The great armies of the Mamluks, Tamerlane and the Mughals later made the same journey, helping build the great sub-continental empire we now know as India.
And, just as India was reshaped by these waves of migrants, the samosa also underwent a transformation.
Initially it metamorphosed into something much less refined.
By the time it reached what is now Tajikistan and Uzbekistan it had become what Professor Pushpesh Pant, one of the world’s experts on Indian food, describes as “a crude peasant dish”.
The courtly titbit was now a high-calorie staple, a much bigger and heartier dish – the sort of thing a shepherd would take out into the pastures with him.
It retained its distinctive shape and was still fried, but the exotic nuts and fruits were gone – the savoury pastry was now filled with coarsely chopped goat or lamb eked out with onions and flavoured simply with salt.
Over the following centuries the samosa made its way over the icy passes of the Hindu Kush and into the Indian subcontinent.

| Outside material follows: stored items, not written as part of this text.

Simulation summary

Calculations on potassium monophosphide in P2₁2₁2₁ with r2SCAN+rVV10 yield a vibrational free energy (50 K) of 32 meV/atom, a vibrational free energy (100 K) of 28 meV/atom, a vibrational free energy (200 K) of 8 meV/atom, a vibrational free energy (298 K) of -23 meV/atom, a vibrational free energy (600 K) of -159 meV/atom and a vibrational free energy (1000 K) of -399 meV/atom.

Calculations on Ba₂MnAs₂ in Ibam with r2SCAN+rVV10 yield a vibrational free energy (50 K) of 21 meV/atom, a vibrational free energy (100 K) of 14 meV/atom, a vibrational free energy (200 K) of -13 meV/atom, a vibrational free energy (298 K) of -51 meV/atom, a vibrational free energy (600 K) of -213 meV/atom and a vibrational free energy (1000 K) of -488 meV/atom.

First-principles data

According to PBEsol, GaAl<sub>2</sub>N<sub>2</sub>P [Cm, #8] has a bulk modulus B<sub>0</sub> of 143 GPa. According to PET-OMat-S (machine-learned potential), Nb<sub>4</sub>CP<sub>2</sub>N [P-3m1, #164] has a bulk modulus B<sub>0</sub> of 203 GPa.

Computed values

At the M05 level, C₃Se₈ [P1̄, #2] shows a theoretical band gap of 2.73 eV.
According to r2SCAN, Ru₃AgCu₄ [Cm, #8] (using the Co₃AgCu₄ cell parameters) has a theoretical band gap of 0.00 eV.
DFT results

Calculations on CoMn2VO6 [R3, No. 146] with SevenNet-0 (machine-learned potential) yield a minimum optical phonon frequency ω_min at the Γ point (imaginary modes negative) of 102.1 cm⁻¹.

First-principles data

Ra2AcSbO6 [P-3m1, No. 164]
functional: r2SCANh
net magnetization: 0.0 μB/atom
First-principles data

rVV10 gives GeBiTe3 (space group R-3) (on the lattice of GeSbTe3) a mean nearest-neighbour distance of 2.722 Å and a ⟨d$_{NN}$⟩ (Bi site, 6-fold coordination) of 3.208 Å.
GGA-PBEsol predicts that tetragonal Rh$_{2}$FeSb (space group I4/mmm) has an atomic volume of 14 A^3/atom.
r²SCAN predicts that orthorhombic CaZn$_{2}$ (space group Imma) has a density of states within about 0.2 eV of the Fermi energy of 0.472 states/eV per atom, a direction-averaged Drude plasma frequency of 4.670 eV and a bulk resistivity × MFP, directional mean of 15.31 10⁻¹⁶ Ω m².
PET-OMat-S (machine-learned potential) gives hexagonal Pt$_{5}$Cu (space group P$\bar{6}$2m) an elastic stiffness constant C$_{44}$ of 30.46 GPa, a Poisson's ratio (Voigt–Reuss–Hill average) of 0.403, a longitudinal wave velocity of the polycrystalline aggregate of 3.843 km s⁻¹, a transverse elastic wave velocity in the polycrystal of 1.552 km s⁻¹ and a θ$_{D}$ from elastic constants of 211.4 K.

What happened along the way explains why Professor Pant regards the samosa as the ultimate “syncretic dish” – the ultimate fusion of cultures.
“I think the samosa tells you how influences, culinary and otherwise, have come across to us,” he says, “and how India has adopted them, adapted them to its own requirements and milieu, and transformed them totally.”
Once in India the samosa was taken up and tailored to local tastes, becoming the world’s first fast food.
The samosa is endlessly adaptable and India introduced its own spices – adding coriander, pepper, caraway seeds, ginger and more.
The filling changed, too, with vegetables often replacing meat.
Later still it was to become the vehicle for other much more novel foodstuffs, because the modern Indian samosa is the product of yet another great historical upheaval – the discovery of the New World.
These days most samosas are filled with potato and flavoured with green chillies, ingredients only introduced from the New World by Portuguese traders in the 16th Century.
And the samosa has continued to evolve since then.Everywhere you go in India it is different.
Samosas vary from region to region, and even from shop to shop as samosa-makers compete for custom.
Sometimes they are monsters, an entire meal in a single crisp pastry casing.
Elsewhere they have re-emerged as a courtly treat – samosas are served as cocktail canapés at weddings and modish Delhi parties.
Even the wafer-thin pastry packed with mince and peas that the Moroccan traveller Ibn Batuta describes being served at the lavish banquets of the court of Mohammad bin Tughlaq in 14th Century Delhi, lives on in the “lukhmi” of Hyderabad.
Meanwhile in Punjab no samosa is complete without the addition of paneer – fresh Indian cheese – though elsewhere in India this is considered an aberration.
Not all samosas are savoury these days – at least one Delhi restaurant serves a delicious chocolate samosa.
And even the cooking techniques can vary.
The classic samosa is still fried to a crisp, golden finish, but you can sometimes find baked samosas for the calorie-conscious.
Some chefs have experimented with steamed samosas – a mistake, says Professor Pant. He argues that without the oil the flavours simply don’t emerge properly.
And, of course, the samosa’s journey did not end in India. After centuries of refinement and reworking here it followed new routes back out into the world.
The British loved the samosa and spread the now uniquely Indian innovation across their vast empire – along with shampoo, bungalows, verandas and pyjamas.
And, as the Indian diaspora has spread around the globe in the last few centuries, they too took samosas with them.
Which is why what began as a tasty titbit for ancient Persian emperors is now enjoyed in virtually every country on Earth.
So as you savour this delicious snack remember this, wherever your samosa was prepared and however it was filled it embodies the essence of India – adaptable, inventive, tolerant and heterogeneous.
And many of the country’s other delicious street foods have similarly fascinating stories.